Baits were whole squid, herring chunk or a cocktail of the both fished on pulley pennell rigs for the rays and just a basic 2 hook flapper baited with frozen black lugworm and strips of squid, herring and mackeral fished on the scratching rod hopefully a school bass or maybe even a flatfish. I,d only just got all the rods out when my rod fished to the righthand side registered a pull down followed by a slack line, text book ray bite, which i duly grabbed and wound in the slack line until i felt some resistance followed by a small knock, signalling there was life on the other end, which i then pulled into. A heavy weight was felt followed by a couple of knocks and something pulling back, fish on. Heart thumping i carefully played the fished to the  marsh edge, fortunately there was no dramas getting the fish to the shore, before being able to hand line it up the final couple of feet of marsh 'cliff' and place my prize at my feet. Result!!! I had caught what i had came for, a beautiful little male thornback ray of maybe 4lb. Neatly hooked in the side of the mouth the hook was easily removed before i took a few pictures and slipped him back to his watery home.

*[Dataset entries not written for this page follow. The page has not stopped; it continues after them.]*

Al 7.458 5.121 4.092
Ti 10.515 5.223 4.055
Ti 1.445 7.934 4.12
Al 4.491 8.061 4.094
Al 1.53 11.028 4.109
Al 7.444 11.042 4.087
Ti 10.245 11.005 4.089
Ti 4.624 11.076 4.109
Ti 5.971 6.589 5.96
Ti 8.919 6.65 6.02
Ti 3.035 9.536 6.031
Ti 3.017 0.726 6.129
Ti 11.794 0.777 6.083
C 1.527 2.2 6.115
Ti 8.934 3.651 6.134
C 10.383 5.164 6.126
C 7.412 8.094 6.117
Ti 11.832 9.576 6.088
C 7.41 2.193 6.22
Ti 5.939 3.633 6.151
C 4.486 5.121 6.213
Ti 2.993 6.567 6.188
C 1.543 8.094 6.195
Ti 5.936 9.554 6.21
C 4.469 11.02 6.215
C 10.35 11.059 6.171
Ti 5.972 0.674 6.348
Ti 8.9 0.759 6.341
Ti 3.059 3.604 6.341
Ti 11.868 3.704 6.297
Ti 11.879 6.608 6.333
Ti 8.845 9.605 6.325
Al 7.43 5.202 7.941
Al 1.498 11.087 7.948
Al 4.555 7.929 7.994
Al 10.344 8.099 8.004
Al 1.662 5.141 8.093
Al 4.438 2.014 8.209
Ti 1.524 2.092 8.168
Al 10.385 2.278 8.224
Ti 10.149 5.29 8.19
Ti 7.462 7.971 8.191
Ti 1.753 8.473 8.212
Ti 7.404 2.429 8.294
Ti 4.82 5.039 8.312
Ti 4.211 10.921 8.327
Ti 10.366 10.917 8.26
Al 7.385 11.033 8.272
N 8.816 9.535 8.488
O 4.089 1.108 9.917
O 1.617 5.328 9.913
Hf 11.884 6.954 9.963
O 6.714 11.168 9.952
O 1.278 2.282 10.096
O 10.545 2.636 10.067
O 10.658 5.32 10.084
Hf 3.365 6.576 10.237
O 4.179 10.06 10.157
O 7.33 2.399 10.283
O 7.353 8.043 10.268
O 10.309 10.864 10.29
O 4.699 4.963 10.616
O 1.847 8.076 10.601
Hf 9.309 9.055 10.596
Hf 6.551 6.149 10.798
O 1.383 -0.171 10.903
Hf 11.294 0.741 10.909
Hf 0.265 3.987 10.863
Hf 5.953 1.013 10.998
Hf 5.934 9.512 11.062
O 4.971 7.537 11.184
Hf 2.477 9.975 11.207
Hf 2.694 1.589 11.445
O 8.277 5.215 11.388
O 10.82 7.948 11.388
Hf 8.711 3.153 11.655
O 9.552 1.346 11.852
O 0.376 5.919 11.977
O 8.113 10.072 11.993
O 4.54 2.424 12.084
O 2.15 3.614 12.135
O 5.389 11.176 12.16
O 10.584 3.979 12.384
Hf 10.024 6.091 12.43
O 8.639 7.57 12.542
O 0.817 1.615 12.586
O 3.067 6.323 12.6
O 2.972 -0.059 12.739
O 7.144 1.056 12.651
Hf 4.115 4.309 12.669
O 11.013 11.441 12.741
O 3.645 9.193 12.777
O 1.102 9.549 12.845
O 6.148 8.733 12.944
Hf 8.976 -0.161 13.017
O 5.751 5.654 12.976
Hf 1.117 7.524 12.999
O 7.581 3.478 13.267
Hf 4.61 7.517 13.469
Hf 1.039 11.486 13.59
Hf 7.878 8.716 13.915
O 11.169 7.075 13.997
Hf 4.598 10.809 13.981
Hf 1.049 3.095 14.055
O 9.532 9.947 14.249
O 9.134 5.528 14.353
Hf 6.782 1.872 14.479
O 2.974 3.99 14.498
O 8.703 1.019 14.619
Hf 7.045 5.017 14.588
O 6.805 10.624 14.566
O 4.841 0.968 14.749
O 5.437 3.516 14.695
O 11.247 2.294 14.783
O 2.035 7.592 14.79
O 6.88 7.2 14.934
O 2.053 1.552 15.011
O 4.65 8.949 15.169
O 2.731 10.728 15.215
O 0.714 4.938 15.254
O 4.325 6.489 15.326
O 12.004 11.103 15.394
Hf 10.662 5.896 15.652
Hf 3.826 2.524 15.768
O 7.961 3.222 15.754
Hf 2.563 5.676 15.887
Hf 10.578 9.794 15.937
Hf 9.817 1.974 16.022
Hf 2.826 8.891 16.131
O 8.592 8.973 16.343
Hf 7.556 10.835 16.413
O 9.563 -0.279 16.543
O 6.793 0.922 16.468
O 10.254 3.999 16.597
O 6.627 5.251 16.64
O 11.126 7.84 16.637
Hf 5.789 7.512 16.677
Hf 1.673 0.074 16.836
O 3.481 4.317 16.995
O 9.193 6.27 17.041
O 6.165 9.659 17.24
O 1.394 9.817 17.322
O 11.523 1.055 17.371
O 2.255 2.061 17.433
Hf 8.411 4.427 17.401
O 2.015 7.087 17.357
O 4.929 2.378 17.593
O 3.666 -0.184 17.682
O 3.969 8.691 17.855
O 8.966 1.928 18.004
O 4.743 6.374 17.964
Hf 9.109 7.997 18.124
O 10.447 9.764 18.134
O 7.129 7.399 18.28
Hf 6.904 1.497 18.361
Hf 5.032 4.409 18.4
Hf 0.474 8.348 18.403
O 7.871 11.425 18.496
Hf 9.91 0.025 18.589
Hf 0.564 2.44 18.711
O 6.999 3.532 18.699
Hf 4.945 10.333 18.719
O 1.647 0.302 19.14
Hf 3.527 1.47 19.054
O 11.81 4.305 19.089
O 8.948 4.962 19.305
Hf 3.329 7.117 19.274
O 10.719 7.251 19.39
O 5.444 0.503 19.499
O 10.874 1.565 19.823
O 3.531 5.186 19.789
O 1.476 7.436 19.9
O 2.045 2.745 20.003
O 8.505 8.565 19.996
O 4.8 2.986 20.1
O 6.088 5.351 20.123
O 0.469 9.694 20.066
Hf 10.671 5.335 20.238
O 6.207 9.584 20.189
Hf 6.743 7.386 20.294
O 3.58 9.981 20.276
O 9.377 -0.368 20.646
O 7.658 1.924 20.744
Hf 7.654 4.089 20.671
O 4.695 7.62 20.693
Hf 1.855 10.981 20.934
O 3.454 0.882 21.12
Hf 9.63 1.536 21.336
O 9.672 3.685 21.435
O 8.077 6.123 21.424
Hf 8.033 10.016 21.357
Hf 4.527 4.79 21.547
Hf 11.622 8.341 21.492
Hf 5.37 1.523 21.58
O 0.837 0.742 21.812
O 11.31 6.223 21.914
Hf 4.83 9.461 21.93
Hf 1.916 2.445 21.98
O 6.181 11.315 22.072
O 6.272 3.494 22.212
O 6.871 8.401 22.266
O 9.824 8.879 22.267
O 3.732 3.144 22.502
O 0.581 3.837 22.601
O 3.054 5.648 22.625
O 1.364 7.709 22.566
O 0.651 10.103 22.605
O 5.67 6.039 22.837
O 3.202 10.559 22.761
O 10.517 1.662 23.093
Hf 7.52 6.613 23.295
O 8.36 10.699 23.281
Hf 1.12 5.82 23.404
O 4.025 8.26 23.359
Hf 10.412 3.811 23.559
O 5.129 1.342 23.655
O 8.414 4.635 23.659
Hf 12.086 0.213 23.771
O 2.173 1.523 23.892
Hf 2.078 9.016 23.917
Hf 6.883 -0.088 24.18
Hf 6.847 3.515 24.28
Hf 4.156 6.436 24.292
Hf 9.678 9.267 24.286
Hf 3.658 -0.027 24.591
O 7.715 1.754 24.596
O 4.991 4.439 24.649
O 11.295 5.306 24.585
O 5.3 10.527 24.578
Hf 3.556 2.985 24.714
O 8.438 7.685 24.684
O 10.695 10.928 24.682
O 2.196 7.086 24.803
O 11.371 8.252 24.751
O 2.236 4.526 24.854
O 1.739 10.885 24.91
O 10.329 3.085 25.364
O 11.956 1.032 25.672
Ti 10.922 4.684 26.539
Al 11.215 7.769 26.525
Ti 7.894 7.482 26.588
Ti 5.147 10.278 26.61
Ti 1.825 1.516 26.662
Ti 7.945 1.808 26.69
Al 2.096 4.607 26.697
Ti 5.384 4.703 26.677
Ti 11.13 10.994 26.653
Al 10.71 7.446 19.184
O 7.478 4.76 19.324
O 8.956 6.87 19.323
Al 5.166 1.536 19.474
Al 9.458 10.238 19.494
O 4.587 9.344 19.656
Al 6.412 9.977 19.79
O 3.352 0.916 19.881
O 3.43 6.784 19.962
O 1.806 4.228 20.27
O 0.415 1.833 20.441
O 5.962 6.388 20.367
O 6.074 2.793 20.484
O 8.043 10.179 20.505
Al 1.008 0.152 20.616
Al 6.201 4.621 20.794
Al 4.868 7.76 20.764
O 10.543 10.161 20.838
O 5.589 0.359 20.888
O 9.757 4.776 20.911
O 0.159 7.494 20.929
O 2.138 9.75 20.872
Al 3.804 10.519 20.917
Al 2.941 5.406 20.958
Al 1.214 3.011 21.4
O 6.233 8.779 21.478
O 4.37 4.535 21.582
Al 0.04 5.831 21.735
Al 1.799 8.053 21.678
Al 6.637 1.659 21.872
O 1.819 6.174 22.098
O 3.639 8.146 22.057
Al 7.603 9.648 22.131
O 7.242 4.847 22.33
O 8.322 2.341 22.397
Al 8.956 4.179 22.389
O 2.596 2.438 22.45
Al 10.758 9.885 22.546
O 0.852 0.326 22.565
O 0.242 3.849 22.604
O 3.826 10.93 22.727
Al 4.092 3.336 22.863
O 6.954 0.081 23.025
O 9.138 9.129 22.98
O 5.581 2.396 23.124
O 9.844 5.983 23.097
Al 2.386 0.819 23.23
O 0.857 8.665 23.221
Al 6.629 5.774 23.719
O 5.055 6.402 23.694
Al 4.131 7.84 23.692
Al 5.298 10.802 23.722
Al 9.298 7.481 23.77
Al 8.705 1.854 24.083
O 7.595 7.235 24.168
Al 0.119 3.993 24.316
O 5.292 9.107 24.266
O 9.319 3.642 24.363
O 4.031 3.514 24.63
O 9.879 0.683 24.75
O 2.212 0.681 24.925
O 2.832 7.995 24.86
Al 5.628 2.633 25.015
Al 1.091 8.399 25.015
O 1.003 5.273 25.099
O 5.118 0.808 25.199
O 6.769 4.75 25.199
O 10.243 7.847 25.238
Al 6.53 8.239 25.202
O 7.397 2.033 25.256
O 0.713 2.729 25.395
Al 0.568 0.897 25.551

A quick rebait and out went that rod again in anticipation of further action to come. I,d love to say from that point on it was constant bite a chuck but unfortunately that wasn't to be. Every 15 minutes or so i,d reel each rod in to check if there was any bait left but most of the time the hooks were bare, stripped by the crabs. Its only to be expected on this river as the river bed is alive with crabs of all sizes not to mention all the micro fish species that must be living in its depths. I,d arrived shortly after high tide, and it was only a small tide too, so really didn't expect to be able to fish the marsh spot for more than a couple hours as there is a big shallow area in front of the marsh drop off which does dry out at low water. So just as i was thinking of packing up as the mud was showing in from i noticed a little judder on my lefthand rod followed by the tip pulling steadily downwards. Initially i thought some weed might of snagged my line as there was quite a lot of it floating with tide but i then noticed a couple of knocks on the tip and quickly picked the rod up ready to feel if there definitely was a fish attached to my line. After a few seconds i felt another 'knock' on the rod tip followed by a steady pull so i reeled tight and pulled into another fish. A similar fight to the previous fish, heavy weight felt with a few knocks, and after a couple of minutes i had another small male thornback beached on the mud to the left of the marsh area. Happy happy boy was i.....

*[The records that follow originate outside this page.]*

Relaxed structures from a DFT study of the hcp Ru(0001) / 3.5 S atoms per nm² / hcp Ru(0001) junction

They can include metastable forms and reference structures, such as a clean host or a free molecule. Learned potentials proposed many of the starting structures, and made any amorphous part.

The stack (Ru87S2), relaxed in r2SCAN under constraints:
89
Lattice="8.1127 0 0 -4.0563 7.0258 0 0 0 33" pbc="T T F"
Ru 0 1.561 6.5
Ru 2.704 1.561 6.5
Ru 5.408 1.561 6.5
Ru -1.352 3.903 6.5
Ru 1.352 3.903 6.5
Ru 4.056 3.903 6.5
Ru -2.704 6.245 6.5
Ru 0 6.245 6.5
Ru 2.704 6.245 6.5
Ru 0 0 8.631
Ru 2.704 0 8.631
Ru 5.408 0 8.631
Ru -1.352 2.342 8.631
Ru 1.352 2.342 8.631
Ru 4.056 2.342 8.631
Ru -2.704 4.684 8.631
Ru 0 4.684 8.631
Ru 2.704 4.684 8.631
Ru 2.708 1.559 10.743
Ru 5.417 1.554 10.745
Ru -1.342 3.898 10.745
Ru 4.056 3.902 10.749
Ru -2.701 6.242 10.743
Ru 0.002 1.559 10.768
Ru 1.351 3.902 10.767
Ru 0.01 6.238 10.751
Ru 2.705 6.246 10.766
Ru 5.399 0.004 12.921
Ru -1.347 2.34 12.896
Ru 1.363 2.342 12.9
Ru 4.067 2.331 12.884
Ru -2.688 4.681 12.884
Ru -0.008 4.691 12.923
Ru 2.703 4.685 12.885
Ru -4.05 7.016 12.902
Ru -1.348 7.024 12.871
Ru 0.006 1.555 14.981
Ru 2.729 1.552 14.993
Ru 5.438 1.561 15.012
Ru -1.337 3.874 15.015
Ru 1.334 3.88 14.998
Ru 4.059 3.9 14.978
Ru -2.685 6.227 14.994
Ru 2.713 6.269 14.998
Ru 0.034 6.225 15.112
Ru 0.032 0.005 17.123
Ru 2.58 0.074 17.142
Ru 1.368 2.312 17.123
Ru 3.971 2.369 17.138
Ru 2.748 4.66 17.127
Ru 5.342 4.749 17.137
S 6.355 2.583 17.235
S 0.816 5.771 17.178
Ru -0.012 6.252 19.21
Ru -0.04 1.584 19.271
Ru 2.687 1.578 19.286
Ru 5.381 1.588 19.298
Ru -1.389 3.914 19.295
Ru 1.3 3.911 19.269
Ru 4.022 3.924 19.305
Ru -2.726 6.254 19.287
Ru 2.671 6.287 19.269
Ru 2.663 0.025 21.42
Ru 5.364 0.024 21.383
Ru 8.07 0.02 21.385
Ru 1.314 2.371 21.386
Ru 4.02 2.357 21.413
Ru 6.73 2.36 21.402
Ru -0.042 4.712 21.382
Ru 2.66 4.711 21.402
Ru 5.378 4.71 21.413
Ru -0.038 1.583 23.517
Ru 2.667 1.583 23.517
Ru 5.371 1.583 23.517
Ru -1.39 3.925 23.517
Ru 1.314 3.925 23.517
Ru 4.019 3.925 23.517
Ru -2.742 6.267 23.517
Ru -0.038 6.267 23.517
Ru 2.667 6.267 23.517
Ru 2.667 0.022 25.648
Ru 5.371 0.022 25.648
Ru 8.075 0.022 25.648
Ru 1.314 2.364 25.648
Ru 4.019 2.364 25.648
Ru 6.723 2.364 25.648
Ru -0.038 4.706 25.648
Ru 2.667 4.706 25.648
Ru 5.371 4.706 25.648

The stack (Ru89S2), relaxed in r2SCAN under constraints:
91
Lattice="8.1127 0 0 -4.0563 7.0258 0 0 0 33" pbc="T T F"
Ru 0 1.561 6.5
Ru 2.704 1.561 6.5
Ru 5.408 1.561 6.5
Ru -1.352 3.903 6.5
Ru 1.352 3.903 6.5
Ru 4.056 3.903 6.5
Ru -2.704 6.245 6.5
Ru 0 6.245 6.5
Ru 2.704 6.245 6.5
Ru 0 0 8.631
Ru 2.704 0 8.631
Ru 5.408 0 8.631
Ru -1.352 2.342 8.631
Ru 1.352 2.342 8.631
Ru 4.056 2.342 8.631
Ru -2.704 4.684 8.631
Ru 0 4.684 8.631
Ru 2.704 4.684 8.631
Ru 0.013 1.554 10.741
Ru 5.401 1.551 10.736
Ru 4.056 3.898 10.747
Ru -2.698 6.24 10.749
Ru 0.003 6.255 10.75
Ru 2.709 6.251 10.747
Ru 2.705 1.558 10.764
Ru -1.355 3.903 10.762
Ru 1.351 3.897 10.752
Ru 5.42 0.01 12.918
Ru 1.365 2.337 12.896
Ru 4.064 2.327 12.903
Ru 6.767 2.287 12.872
Ru 0.024 4.714 12.892
Ru 2.682 4.703 12.873
Ru 5.394 4.696 12.869
Ru -4.034 7.016 12.912
Ru -1.338 7.023 12.921
S -0.876 3.592 14.645
Ru 3.928 3.876 14.914
Ru -2.673 6.269 15.003
Ru 0.062 1.502 15.097
Ru 5.412 1.529 15.074
Ru 2.736 1.556 15.075
Ru 1.405 3.913 15.092
Ru 2.736 6.244 15.071
Ru 0.06 6.31 15.089
Ru -2.264 4.026 16.324
Ru 2.866 0.059 17.222
Ru -4.04 7.016 17.229
Ru 4.087 2.318 17.331
Ru 1.448 2.371 17.274
Ru 2.713 4.676 17.275
Ru 1.441 7.024 17.318
Ru 0.205 4.712 17.372
Ru -1.113 2.217 17.456
S -2.628 5.415 17.928
Ru 4.143 0.829 19.492
Ru 6.848 0.795 19.532
Ru 2.8 3.144 19.494
Ru 0.1 3.15 19.517
Ru 5.492 3.154 19.502
Ru 1.441 5.478 19.504
Ru 1.443 0.819 19.552
Ru -1.192 5.527 19.601
Ru 4.069 5.516 19.611
Ru 1.449 2.363 21.643
Ru 4.163 2.378 21.647
Ru 0.089 0.039 21.674
Ru 2.804 0.046 21.672
Ru 5.495 0.029 21.67
Ru -1.265 2.379 21.655
Ru -2.607 4.705 21.676
Ru 0.11 4.701 21.691
Ru 2.779 4.695 21.684
Ru 1.447 0.807 23.786
Ru 4.151 0.807 23.786
Ru 6.855 0.807 23.786
Ru 0.095 3.149 23.786
Ru 2.799 3.149 23.786
Ru 5.503 3.149 23.786
Ru -1.257 5.491 23.786
Ru 1.447 5.491 23.786
Ru 4.151 5.491 23.786
Ru 0.095 0.026 25.917
Ru 2.799 0.026 25.917
Ru 5.503 0.026 25.917
Ru -1.257 2.368 25.917
Ru 1.447 2.368 25.917
Ru 4.151 2.368 25.917
Ru -2.609 4.71 25.917
Ru 0.095 4.71 25.917
Ru 2.799 4.71 25.917

The stack (Ru89S2), relaxed in r2SCAN under constraints:
91
Lattice="8.1127 0 0 -4.0563 7.0258 0 0 0 33" pbc="T T F"
Ru 0 1.561 6.5
Ru 2.704 1.561 6.5
Ru 5.408 1.561 6.5
Ru -1.352 3.903 6.5
Ru 1.352 3.903 6.5
Ru 4.056 3.903 6.5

 After that fish i decided to pack up the kit and make my way back to the van as the water now pretty low and the sun was getting pretty hot. I,d enjoyed my few hours fishing and managed to catch 2 of my target species which is always a bonus when you set single species fishing. The one thing i did find strange was that i didn't even have a little knock on my scratching rod and that technique pretty much gets some action every time i use it in the river. Oh well i,m not going to complain though, two skate and a morning fishing in the sun in beautiful surroundings was plenty good enough for me.

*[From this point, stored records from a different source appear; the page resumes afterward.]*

Relaxed structures: Mo

The outermost plane of Mo on both faces of a (001) film of Mo was replaced by Fe, Nb or W. The film has 13 atoms in its cell. They relaxed, at the in-plane lattice that an earlier step gave it.

A (001) film of Mo, about 8 Å thick, relaxed in PBEsol:
13
Lattice="4.9946 0 0 0 4.9946 0 0 0 20.4937" pbc="T T F"
Mo 0 2.497 6.686
Mo 0 0 7.687
Mo 2.497 1.242 7.813
Mo 2.497 3.752 7.813
Mo 0 2.497 8.99
Mo 1.239 0 10.247
Mo 3.756 0 10.247
Mo 2.497 2.497 10.247
Mo 0 2.497 11.504
Mo 2.497 1.242 12.681
Mo 2.497 3.752 12.681
Mo 0 0 12.807
Mo 0 2.497 13.808

A (001) film of Mo, about 8 Å thick, with Fe for the outermost Mo, spin-polarized, relaxed in PBEsol:
13
Lattice="4.9946 0 0 0 4.9946 0 0 0 20.1219" pbc="T T F"
Fe 0 2.497 6.52
Mo 0 0 7.563
Mo 2.497 1.223 7.656
Mo 2.497 3.772 7.656
Mo 0 2.497 8.757
Mo 1.232 0 10.061
Mo 3.762 0 10.061
Mo 2.497 2.497 10.061
Mo 0 2.497 11.365
Mo 2.497 1.223 12.466
Mo 2.497 3.772 12.466
Mo 0 0 12.559
Fe 0 2.497 13.602

A (001) film of Mo, about 8 Å thick, with Nb for the outermost Mo, relaxed in PBEsol:
13
Lattice="4.9946 0 0 0 4.9946 0 0 0 20.1219" pbc="T T F"
Nb 0 2.497 6.392
Mo 0 0 7.511
Mo 2.497 1.259 7.632
Mo 2.497 3.736 7.632
Mo 0 2.497 8.809
Mo 1.243 0 10.061
Mo 3.751 0 10.061
Mo 2.497 2.497 10.061
Mo 0 2.497 11.313
Mo 2.497 1.259 12.49
Mo 2.497 3.736 12.49
Mo 0 0 12.611
Nb 0 2.497 13.73

A (001) film of Mo, about 8 Å thick, with W for the outermost Mo, relaxed in PBEsol:
13
Lattice="4.9946 0 0 0 4.9946 0 0 0 20.1219" pbc="T T F"
W 0 2.497 6.496
Mo 0 0 7.488
Mo 2.497 1.249 7.604
Mo 2.497 3.746 7.604
Mo 0 2.497 8.818
Mo 1.242 0 10.061
Mo 3.753 0 10.061
Mo 2.497 2.497 10.061
Mo 0 2.497 11.304
Mo 2.497 1.249 12.518
Mo 2.497 3.746 12.518
Mo 0 0 12.633
W 0 2.497 13.626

The tides are getting later into the evening next week so I'm hatching a plan to fish one evening into the dark at a location on the river i found a couple of years ago. I fished it last year and had some good bass fishing on a bright and breezy day but i reckon that fishing there into the hours of darkness could result in a bigger bass or two being present.  Its a cracking spot with an outflow from a small lagoon which spills over some rocks into the river on one side and a lovely big slack water, on the dropping tide, area on the other as well as access to deeper water close in. It screams big bass to me so i,m planning on giving it a good try this year. The only downside to this mark is that its a 2 mile yomp to reach it, which isn't too bad if i don't have any kit with me but when laden down with all my fishing gear makes it a bit of a grueller.



Monday, 2 December 2019


After my whiting bash a couple of weeks ago i decided that i fancied another trip out sea fishing but somewhere different to my normal stomping grounds. A venue was chosen and a plan was hatched to take my Dad out for the day to fish Walton Pier as it was meant to be fishing relatively well for whiting, dabs, maybe the chance of a ray, possibly a dogfish or two and even the remotest chance of a 'sea unicorn'. That will do for us i thought and i set about thursday evening tieing lots of different rigs for me and 'old boy' to use.
Friday dawned and as predicted by Metcheck the weather was sunny with a slight breeze, instead of the drizzly rainy days we had prior to this trip. Gear in the van, Dad collected and off we set to the North Essex coastline. Just over an hour and half later we were all set up three quarters of the way along Walton Pier, which i forgot to take any pictures of so here's one i took a few weeks earlier.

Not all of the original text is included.